A noteworthy change is that liquidators must be licensed accountants and auditors, accredited by the competent authorities. This excludes lawyers from acting as liquidators, and reflects the nature of the liquidation process and the necessity of involving accountants in the process.

The new law now also requires liquidators to prepare financial statements of the company, in addition to the inventory of the company’s assets and liabilities.

Time Limits

The following new time limits have been imposed in order to streamline the liquidation process:


  1. the period of voluntary liquidation is now limited to three years, and can only be extended with the approval of the competent authority (the Ministry of Commerce and Industry or the Capital Market Authority, depending on the type of company);
  2. a copy of the liquidation resolution or the order must be lodged with the Registrar within 15 days of issuance, and then published by the Registrar within seven days;
  3. the announcement for the creditors’ grace period to bring forward claims must be issued by the liquidator within seven days from the date on which the issued liquidation order is lodged with the Registrar;
  4. the report on liquidation activities conducted during the year, together with the financial statements, must be submitted within 30 days of the end of the financial year during liquidation;
  5. on conclusion of liquidation, the final report must be submitted within 30 days for approval.
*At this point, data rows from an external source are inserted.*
Computed values

Task: estimate the MACE-MPA-0 (machine-learned potential) result for HgZnSeTe (space group R3m) (remark: without LO-TO splitting).
Answer: top optical phonon 160 cm⁻¹

Task: estimate the DFT (PBE) result for Cs2SnI6 double perovskite (remark: without LO-TO splitting).
Answer: top optical phonon 150 cm⁻¹

Task: estimate the DFT-LDA result for orthorhombic P (space group Cmce, orthorhombic).
Answer: density of states within about 0.2 eV of the Fermi level 0.054 states/eV per atom

Q: What does r2SCAN meta-GGA give for trigonal K3ClI2 (space group P-3m1, trigonal)?
A: The hole mass (harmonic mean over directions) is 1.266 m_e.

Task: estimate the r2SCAN meta-GGA result for trigonal InGa3N3Sb (space group P3m1, trigonal) (biaxial ε∥ = -1.6%, (0001) plane).
Answer: calculated band gap 0.00 eV

Q: What does DFT (PBEsol) give for perovskite KMgF3 (under uniaxial strain of +1.5% in the [110] direction)?
A: The energy relative to the unstrained cell is 0.819 meV/atom and the uniaxial stress, positive in tension is 1.700 GPa.

Task: estimate the SCAN result for orthorhombic B3P2As (space group Imm2, orthorhombic).
Answer: calculated band gap 1.40 eV

In experiments on ScGa3 (Pm-3m), the volume is 17.17 Å³/atom (diffraction).
Q: What does CHGNet 0.3.0 (machine-learned potential) give for AuCu3-type ScGa3?
A: The volume is 17.6 Å³ per atom.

Once issued, a copy of the approval must be lodged with the Registrar within seven days of issuance, and then published within two days.

Unpaid and Unclaimed Proceeds of Liquidation

Any remaining unpaid balance of liquidation is to be deposited in a fund set up by the Ministry of Commerce. Entitled persons must be notified, and publication must be made in two daily newspapers at least twice in one year before the passage of fifteen years from the date of deposit. Monies that remain unclaimed for fifteen years are to be hypothecated for charitable activities.


Read more about the New Commercial Companies Law (Sultani Decree 18/2019):

New Commercial Companies Law Permits Work and Services as Contributions in Kind to the Share Capital of Joint Stock Companies (April 2019)

Access to Company Documents under the Old CCL and the New CCL (June 2019)

The Board of Directors of an Omani Joint Stock Company under the New Commercial Companies Law (June 2019)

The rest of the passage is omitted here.